How Fundamental Physics Lost Its Way

by David Lindley

Pub Date: March 17th, 2020
ISBN: 978-0-385-54385-9
Publisher: Doubleday

A striking examination of an important scientific question: “What, exactly, are scholars of fundamental physics today trying to achieve?”

A former editor of Science and Nature, Lindley (Uncertainty: Einstein, Heisenberg, Bohr, and the Struggle for the Soul of Science, 2007, etc.) expressed unhappiness with his profession in The End of Physics (1993). Since then, matters have changed without actually improving, so he returns to the attack. He maintains that today’s theoreticians have reverted to a pre-modern way of thinking that harks back to the ancient Greeks, who are regarded, incorrectly, as the founders of modern science. Led by Plato, they belittled observation because human senses are imperfect. Greek thinkers believed that true knowledge required reason and logic.
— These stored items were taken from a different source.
Relaxed structures: NbW2Si6

One point defect at a time was put into NbW2Si6: Si vacancy (next to 3 Nb, 5 Si and 2 W); W-on-Nb antisite; Si-on-W antisite. The perfect cell has 36 atoms. Its lattice was held, and the atoms relaxed.

A neutral Si vacancy (next to 3 Nb, 5 Si and 2 W) in NbW2Si6 (C222), 36-atom cell, relaxed in PBEsol:
35
Lattice="-4.6705 0 -6.5342 4.6705 0 -6.5342 4.6705 -8.036 0" pbc="T T T"
Si 3.56 -7.383 -11.969
Si 3.454 -4.653 -11.988
Si 1.125 -0.654 -11.99
Nb 2.335 -8.029 -9.801
Si 4.772 -6.677 -9.798
Si 2.335 -5.321 -9.801
Nb 0.031 -4.003 -9.806
Nb 4.639 -4.003 -9.796
Si 2.335 -2.738 -9.801
Si -0.01 -1.276 -9.798
Nb 2.335 -0.032 -9.801
Si 5.958 -4.713 -7.733
Si 1.11 -7.383 -7.634
Si 5.832 -7.349 -7.627
W 3.505 -6.024 -7.617
Si 1.217 -4.653 -7.615
Si -1.218 -3.385 -7.646
Si 3.496 -3.397 -7.57
W 1.167 -2.001 -7.614
Si 3.545 -0.654 -7.612
Si -1.122 -0.641 -7.615
W 1.151 -6.036 -5.514
W 5.836 -6.024 -5.451
Si 5.845 -3.397 -5.498
W -1.167 -2.001 -5.454
W 3.492 -1.997 -5.452
Si 1.122 -0.641 -5.454
Si 3.51 -7.349 -5.441
Si 1.218 -3.385 -5.423
Si 3.383 -4.713 -5.335
Si 4.569 -6.677 -3.27
Si 2.335 -2.828 -3.267
Si 0.01 -1.276 -3.27
W 1.179 -1.997 -1.083
W 3.52 -6.036 -1.02

A neutral W-on-Nb antisite in NbW2Si6 (C222), 36-atom cell, relaxed in PBEsol:
{"group": "F222", "cell": {"a": 9.341, "b": 13.068, "c": 16.072}, "sites": [["Nb", "4d", 0.25, 0.25, 0.75], ["Nb", "8f", 0, 0.25, 0.5], ["Si", "8h", 0.25, 0.25, 0.0816], ["Si", "8h", 0.25, 0.25, 0.5809], ["Si", "16k", 0.0011, 0.2494, 0.1687], ["Si", "16k", 0.1211, 0.0831, 0.7907], ["Si", "16k", 0.1229, 0.0831, 0.2906], ["Si", "16k", 0.1282, 0.0828, 0.459], ["Si", "16k", 0.1285, 0.0831, 0.9592], ["W", "4c", 0.25, 0.25, 0.25], ["W", "16k", 0.1237, 0.0832, 0.6252], ["W", "16k", 0.1256, 0.0821, 0.1254]]}

A neutral Si-on-W antisite in NbW2Si6 (C222), 36-atom cell, relaxed in PBEsol:
36
Lattice="-4.6705 0 -6.5342 4.6705 0 -6.5342 4.6705 -8.036 0" pbc="T T T"
Si 3.502 -7.367 -11.965
Si 3.431 -4.682 -11.985
Si 1.093 -0.64 -11.97
Si 4.66 -6.765 -9.805
Si 2.305 -5.34 -9.803
Nb 4.643 -4.041 -9.814
Si 2.278 -2.75 -9.816
Si -0.01 -1.416 -9.774
Nb 2.323 -0.053 -9.753
Si 1.599 -1.747 -7.658
Si 1.196 -7.348 -7.607
Si 5.784 -7.312 -7.615
W 3.49 -6.04 -7.615
Si 5.88 -4.661 -7.621
Si 1.151 -4.637 -7.629
Si -1.184 -3.351 -7.62
Si 3.507 -3.417 -7.612
Si -1.136 -0.696 -7.583
Si 3.702 -0.555 -7.615
Si 3.423 -4.685 -5.452
Si 5.845 -3.398 -5.47
Si 1.098 -3.299 -5.519
W 3.432 -1.985 -5.502
Si 1.097 -0.677 -5.468
Si 3.491 -7.382 -5.431
W 1.139 -6.03 -5.443
W 5.816 -6.044 -5.448
W -1.197 -2.037 -5.43
Si 4.668 -6.77 -3.256
Si 2.302 -5.318 -3.264
Nb 4.622 -4.035 -3.302
Si 2.297 -2.746 -3.288
Si 0 -1.325 -3.275
Nb 2.329 -0.027 -3.261
W 3.494 -6.03 -1.082
W 1.152 -2.007 -1.059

They also had a profound respect for mathematics, which they did not consider a useful tool but a source of deep insights. “Fundamental physics has [become] a version of philosophy…one that shares with other areas of philosophical inquiry an endless capacity to ask deep questions and an impressive inability ever to answer them.” Lindley makes his case through a fine capsule history of physical science with an emphasis on Galileo, in the opinion of many the first modern scientist. Galileo looked around, wondered about phenomena (do heavy things fall faster than light things?), performed experiments, and calculated. He produced groundbreaking discoveries, as did his followers, from Newton to Maxwell to Einstein to the founders of quantum mechanics. Lindley believes that physics peaked in the 1970s with the development of the standard model, an excellent if imperfect explanation of fundamental particles and forces. Since then, he adds, researchers have attacked still unexplained problems (dark matter, dark energy) with complex mathematics-based systems (supersymmetry, string theory), some of whose predictions are untestable. He joins a minority of colleagues who complain that a 30-year obsession with pure mathematics has reached a dead end, although the physics establishment remains convinced that deep insights are just around the corner. This scientific polemic deserves mention alongside Sabine Hossenfelder’s Lost in Math (2018).

A delightful addition to a widespread, ongoing scientific debate.